Taniuchi formed the band in May of 2011 with four others. Steve McSweeney, who plays lead guitar, is the only other surviving member from the original, five-piece lineup. The band is now a four-piece, with Jonathan Baez on drums and Tyler Morris—who joined the band in May of last year—on bass. “Our sound is now a lot tighter as a result,” says McSweeney. He and Taniuchi met working as IT specialists (aside from Baez, all members of the band are computer geeks with saucy musical skills). “I played (bass) in bands back home [in Ireland] between the ages of 18 and 20. Then I started chasing snow all over the world,” says McSweeney. “I came down here for a couple of weeks in 2005. I’m a snow junkie, basically.” Once friends, the two began to jam, and when Taniuchi decided to form a band, she went to McSweeney first. Lead guitar wasn’t his forte, originally, but he studied hard, and now croons out riffs that take the songs to their greatest heights. “He one of the best lead guitarists I’ve ever had the fortune of playing with. He’s the wizard,” says Morris.

Morris had played with a band named Salt Insurgence from 2008 to 2009 before finding himself bandless.  “I was in between bands and I tried out for The Suicycles,” he says. They didn’t choose him, but Black Rob of The Suicycles mentioned a band named Lady Murasaki that could really use a dynamic bass player. Once Morris played with Lady Murasaki, they realized what a natural fit it was and he was in the band.

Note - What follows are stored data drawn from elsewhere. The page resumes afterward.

Estimates, from a fitted model

Columns: ML-estimated band gap energy [electron-volts]; ML-estimated bulk modulus [GPa]; ML-estimated indentation hardness [GPa]; ML-estimated Debye temperature [K]; ML-estimated thermal expansion coefficient [10⁻⁶/K]
Si₀.₀₁₂In₀.₉₈₈As: 0.45 59 3.9 243 4.9
Cs3.85Ag0.15PbI6: 3.2 9.8 0.42 97.5 38.4
cobalt iron niobium oxide (Co₀.₉₅Fe₀.₀₅Nb₂O₆): 2.4 169 7.8 496 7.8
bismuth barium selenide (Bi₄Ba₇Se₁₃): 1.0 39.1 1.1 184 16.0
I-42d Ag0.93InZn0.07Se2: 1.3 45.6 1.4 171 5.4
Cu4Ge0.2Sn0.8S4: 1.2 63 2.5 270 12.6
VCuS2: 0.73 96 3.4 325 12.8
P1̄ C₁₂H₈Br₂HgO₆: 3.2 12.4 1.6 208 28.5
B0.8In0.2P: 1.9 138 18 655 4.2
Ag₀.₉₇Cu₀.₀₃InSnS₄: 1.5 60 2.4 231 10.8
SrS0.3Se0.7: 3.8 49.2 2.0 275 14.3
yttrium bismuth sulfide (Y₁.₅₆Bi₀.₄₄S₃): 1.6 65 3.0 286 12.2
CaBr₁.₉₄Cl₀.₀₆: 6.7 19.6 0.47 179 25.9
In₂NiS₃Sb₂Se₄: 1.1 35.9 1.4 198 13.3
BiMgO₅P: 4.0 82 5.4 407 9.0
cesium bismuth telluride (CsBiTe₂): 0.54 26.2 0.79 145 22.5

Lady Murasaki went through ten different drummers before finding Jonathan Baez. “So far, he’s the freaking awesomest,” says McSweeney. The nephew of famous ’60s folk singer Joan Baez, Jonathan Baez was first inspired to play the drums when he saw Animal on The Muppet Show. He saw the rage and fun of Animal and said, “I’m going to be that guy.” He eventually learned the drums by ear, and today he’s an integral part of the band. Baez says, “I’m definitely digging Lady Murasaki. You can be yourself—you can dance on the drums.” Everyone laughed together as Baez described his love for drumming in the band. He seems to be their backbone for fun and unceasing energy.

It’s not hard to imagine the vibe they bring onstage. Baez is the “Animal” behind the drums; Morris is grooving on the bass behind anything McSweeney turns out; then you have Taniuchi with resonating vocals, simple keyboard notes and a neverending smile.

They recently decided to adopt a motto from fellow SLC band King Niko: “We want to play music that makes the chicks dance,” says Taniuchi. They also want to be able to reach any kind of audience. It’s that desire combined with the band’s chemistry that makes national success a possibility for them. Taniuchi feels that the band’s overall vibe could be compared to The Cardigans. “We’re pretty flexible in terms of gigs,” says Taniuchi. They’ve played everything from lounge and hard rock sets to acoustic sets at the VFW Bar.

The band has an EP available on Bandcamp (ladymurasaki.bandcamp.com), but it’s the work of the old lineup with five members. As a four piece, they’re currently working on a single titled “Baby Hit the Beats.” Kyle Dickson, who plays in the SLC band Beachmen, is mastering the single and we’ll be able to hear it live at Localized. Although one single may not sound like much, the band has such free-flowing abilities that McSweeney says, “There’s always a new song creeping in.” With all of Lady Murasaki’s current momentum, their Localized set is sure to be a memorable one, so don’t miss it.